Is it possible that altcoins could potentially disappear forever?
Altcoins Don’t Have the Same Appeal They Once Did
While they may not vanish into thin air, Adam Back – the CEO of Block Stream and the co-author of a bitcoin sidechains whitepaper – claims that the presence and stamina of presence bitcoin sidechains could lower interest in altcoins altogether, thereby making their appeal virtually non-existent.
As it stands, currencies like Ethereum (ETH), Ripple’s XRP, EOS (EOS), and Litecoin (LTC) have made hefty names for themselves in the crypto space. Ethereum, for example, is the world’s second-largest cryptocurrency by market cap and has easily become the most popular blockchain for building new cryptocurrency applications and tokens due in part to its smart contracts.

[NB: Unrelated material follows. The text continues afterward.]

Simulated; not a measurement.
{"series": "dissociative adsorption, as the face changes (reaction: SiHCl₃(g) → SiCl₃* + H*; crystal: Si; cover of the other sites: H)", "what_changes": "the face", "about": "These values are gathered from the members' own records, and the series may have further members that aren't given here. A pair of members is compared in the methods that have both. The methods disagree on it if two put it in opposite orders, each by more than any stated margin, and it's otherwise too close to tell if one is within that margin. Signs are counted likewise. A percentage is null where the mean size is within the margin. Agreement between methods doesn't show that they're right.", "quantities": [{"quantity": "the barrier from the lowest earlier minimum on the surface to the saddle, in eV", "methods_and_checks": [{"for": ["(001)-2×1 with rebonded SB steps, at two neighbouring rebonded atoms at a step's foot (bare Si and bare Si)", "(001)-2×1 with unrebonded SB steps, at two neighbouring atoms of a step's edge (bare Si and bare Si)", "(111), at two neighbouring top atoms (bare Si and bare Si)"], "about": "Plane-wave PAW DFT on slabs in the DFT code, with no zero-point terms. A learned potential proposed the structures, r²SCAN+rVV10 converged them, and any other method is a single point on those. This sort of step missed our check against measurements. Against 5 measured activation energies of hydrides' and HCl's sticking on Si(001) and Ge(001), with zero-point terms added and the lowest of our mechanisms for each, r²SCAN+rVV10 was off by 0.35 eV on average (132% of their mean size), and too low in each. On the same structures the error was 0.32 eV (121%) in HSE06-D3(BJ), 0.25 eV (94%) in rev-vdW-DF2, 0.24 eV (88%) in RPBE. Of 4 differences over 0.3 eV between those cases, r²SCAN+rVV10 had the right sign in 4, and was off by 0.14 eV (30%) on average. An apparent activation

Ethereum has become a primary competitor to bitcoin. Unfortunately, despite being newer and arguably bearing more advanced technology and transaction speeds, it doesn’t compare in overall strength and size to bitcoin, which despite its age, remains the largest and most popular cryptocurrency to date. With a current trading price of just over $8,200, BTC has suffered over the past two years in terms of value, but it still plays a solid game.
At a recent Transylvania crypto conference, Back commented:
In the history of altcoins, it seemed like there was a period where there were a huge number of them that had no features, and that played out. And then people started to need a new way to market them, so they added features. Some of them were real features, and some of them were stories to market [their altcoins].
He further stated that one of the main reasons so many altcoins have been created is because several developers are inspired primarily by the thought of making money, so while it would benefit the space to make bitcoin “more modular” which could allow new features to be added, several developers have simply decided to put their efforts into creating new coins from scratch.
This financial incentive will remain, but it will have less credibility because if you have a very easy to use extension mechanism for bitcoin and examples of extensions that do something simple that you can build on, there’s not really a good story about why you’re doing it somewhere else.
What Would Need to Happen?
However, he acknowledges that while sidechains have a lot of power, they are not entirely trustless, and lie predominantly in the hands of exchanges and financial institutions. In order to place them in the hands of miners, a “soft fork” on the BTC blockchain would be required. He explains:
Your risk with bitcoin is that the coins are escrowed in some way – in a somewhat decentralized way. If it’s merged mined, the miners could take them against the protocol, or if it’s in an HSM-assured multi-sig, somebody could go hack two-thirds of the HSMs.